Sioux City is suing the DOT, claiming the rules on placement of cameras are difficult if not impossible to meet.
Cedar Rapids has not sued the state, but the city and DOT remain in a standoff over camera locations. Cedar Rapids says the DOT should grandfather in the non-compliant camera locations — northbound at Diagonal Drive, southbound at J Avenue and in the city at the intersection of First Avenue and 10th Street — or move the speed signs.
The DOT has said it will not move the signs.
The DOT hopes to make recommendations about all six cameras programs in Iowa, including Cedar Rapids and Sioux City, by the end of the year.

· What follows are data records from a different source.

# Surrogate-model predictions for real and hypothetical materials (not simulated directly)

AcLiSeS (P3m1) / ML-DFT (r2SCAN) / transverse sound velocity: 1.94 km/s
tungsten cobalt antimonide WCoSb (F4̄3m) / ML-DFT (r2SCAN) / Debye temperature from the mean phonon frequency: 351 K
titanium manganese palladium oxide TiMnPd₇O₁₉ (Immm) / ML-DFT (r2SCAN) / Debye temperature from the mean phonon frequency: 779 K
CuTeSe3 (C2/m) / ML-DFT (r2SCAN) / interband contribution to ε2 at 1.25 eV: 10.6
calcium lanthanum fluoride CaLa₂F₈ (C2/c) / ML-DFT (r2SCAN) / predicted derivative of the smallest direct gap with respect to ln V: -2.93 eV
Mn₂VSbO₆ (Pnma) / ML-r2SCAN+U / Debye temperature from the mean phonon frequency: 656 K
Mn3VCo4P2 (I4/mmm) / ML-DFT (r2SCAN) / ferromagnetic stabilization energy relative to the lowest competing magnetic order: 42 meV per magnetic atom
Ra2CrTaO6 (P63/mmc), at 300 K / ML-r2SCAN+U / specific-heat-weighted anharmonic phonon linewidth in percent of frequency: 1.52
ML estimates for materials that may not exist.

ML-r2SCAN+rVV10 gives P4/mmm TiAlN2(001) [rock salt (100)] on I213 Hg3S2Cl2(100) a minimum interfacial distance of 2.29 Å.
ML-r²SCAN predicts that K3TePt3C13 in No. 160 (remark: probably metallic, and in good metals electrons carry most of the heat) has a minimum lattice thermal conductivity of 0.750 W/m-K.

Learned estimates of DFT results for materials that may not exist (not calculations):

[ML-HSE06+SOC] AlP/In0.6875Ga0.3125P on GaAs(001): estimated E_g(AlP) = 1.88 eV
[ML-HSE06+SOC] In0.75Al0.25P/Hg0.3125Cd0.1875Mg0.5Se interface grown on InP(001): estimated E_g(In0.75Al0.25P) = 1.79 eV
[ML-HSE06+SOC] In0.75Ga0.25As/GaAs on AlAs(001): estimated E_g(In0.75Ga0.25As) = 0.473 eV
[ML-HSE06+SOC] AlN/GaSb interface grown on GaN(10−10): estimated E_g(AlN) = 4.52 eV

ML-HSE06 hybrid DFT predicts that Hg2TeO5 (C2/c) has a predicted electronic band gap of 1.55 eV.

SnCo2S in P63/mmc, hexagonal; ML-r2SCAN+rVV10; E_form: -0.17 eV/atom
C12H12Cl4Au2N6 in C2/c, monoclinic, (1 1 -1)-oriented surface, from the bulk band edges; ML-r2SCAN+rVV10; ionisation energy: 6.61 eV
NbNi3/SiGe (100) stack; ML-r2SCAN with HSE06 band edges (remark: this method failed a lab check); Φ_Bn: 0.65 eV
TaRbO3 in Fd-3m, cubic; ML-r2SCAN meta-GGA; shear modulus G: 90 GPa
melt-quenched amorphous Hf0.65Ga0.15Zn0.14W0.06O1.845; ML-r2SCAN with HSE06's shift (remark: a learned potential made the glass; this method failed a lab check); estimated band gap energy by the Tauc method: 4.46 eV
amorphous Ge8As3Se55Te34; ML-r2SCAN+D3 (remark: a learned potential made the glass); estimated E_gap (excl. tail states): 1.21 eV
Br in the Au matrix (T = 550 K); ML-r2SCAN meta-GGA; grain boundary segregation free energy: -0.57 eV
CaCuS2 in C2/m, monoclinic; ML-r2SCAN meta-GGA (remark: without LO-TO splitting); highest phonon wavenumber at q = 0 (without LO–TO splitting): 344 1/cm
amorphous Sc64Hf23P13 oxide; ML-r2SCAN+rVV10 (remark: a learned potential made the glass); material density: 5.06 g cm⁻³
Sn2BaO3 in Pnn2, orthorhombic; ML-r2SCAN meta-GGA; effective hole mass: 0.79 m_e
YCu2/GaAs (110) stack; ML-r2SCAN with HSE06 band edges (remark: this method failed a lab check); Φ_Bn: 0.48 eV
Ca4Na3Te4S3 in I41/amd, tetragonal; ML-HSE06 hybrid DFT; estimated band-gap energy: 0.00 eV
SnAu2RaS4 in I222, orthorhombic; ML-HSE06 hybrid DFT; optical dielectric constant: 5.66
AcSmO2S in P1, triclinic; ML-r2SCAN meta-GGA; high-frequency dielectric constant ε_∞ (r2SCAN): 4.61
Lu3W/a-ZrO2; ML-r2SCAN meta-GGA (remark: a learned potential made the glass); unrelaxed W_ad: 4.48 J m⁻²
In0.375Al0.625As0.75Sb0.25/InAlAs (In fraction 0.625) heterojunction, (001) orientation, at the in-plane lattice constant of GaSb; ML-HSE06 with spin–orbit coupling (remark: this method failed a lab check); VBO (In0.375Al0.625As0.75Sb0.25 − In0.625Al0.375As): 0.12 eV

The contested camera locations also are one pillar of a federal class action lawsuit. Motorists argue the cameras violate their due process and equal protection rights, as well as state administrative rules. All tickets are still being enforced, although the lawsuit asks for two years of refunds.
Wilson Avenue cameras proposed
The emails obtained by The Gazette show some of the decision making behind the camera locations.
Kosina told Jerman, who was hired in 2012, that he preferred a southbound camera just north of Wilson Avenue to monitor the south part of the S-curve.
A speed change is located just south of Wilson Avenue, and Cedar Rapids and Gatso wanted the DOT to move the speed sign.
'Again Mr. Wilson refused to move that sign and made us place the cameras on the First Avenue truss knowing full well this placement would put the last curve of the roadway outside of the monitored zone,' Kosina wrote, adding Iowa DOT headquarters also reviewed and approved construction plans.
Kosina declined The Gazette's follow-up questions through his attorney, citing pending litigation. There was no response email from Jerman included in the documents, and he was unavailable to participate in an interview.
Graham, who resigned as police chief in 2012, said Wilson Avenue was a more ideal location because it had less of a curve than First Avenue.
'We just wanted a wider view that would capture the traffic through the entire curve,' Graham said. 'Remember that the system has the ability to monitor speed through the curves as well as speed at the camera location. The farther away they are, the better data you get.'
Graham said before the camera program, the city and DOT had been discussing the dangerous S-curve, which had been averaging two fatalities per year. The DOT said the design of the road was fine, and Cedar Rapids needed to step up enforcement, Graham said.
Graham pointed out the dangers of enforcement on I-380, so the DOT offered to help put up a camera system, he said.
Not moving speed signs
Steve Gent, Iowa DOT director of traffic and safety, said the state was still learning how to deal with cameras systems when Cedar Rapids launched its program. With an absence of laws governing use, the goal was to let the city choose the locations for its program, he said.
However, speed signs are placed at designated locations, and the state was not going to move them for a private business and a city to run a traffic camera program, he said.
'If a speed change is in the wrong spot that would be a reason to move it, but if we move it because we want to put speed cameras here, the public would be outraged, and they should be,' Gent said.
Gent questioned the Wilson Avenue location because, at that point, motorists are at the tail end of the S-curve heading out of town and it didn't appear to address safety, he said.
The First Avenue cameras, which are mounted above the sharpest curve on I-380, by far record the fewest tickets and generate the least revenue of the I-380 cameras. That location has issued 1,234 in 2013 compared to 44,529 at the J Avenue southbound location.
Cedar Rapids has said it prefers not to move the cameras, but the city requested information about the option, according to a Sept. 12 email from Kosina to Sgt. Michael Wallerstedt, of Cedar Rapids police, and Andrew Noble of Gatso.
Kosina estimated it would cost $22,000 per I-380 location to remove and reinstall the cameras elsewhere, and up to $70,000 for to erect a new truss to mount the cameras.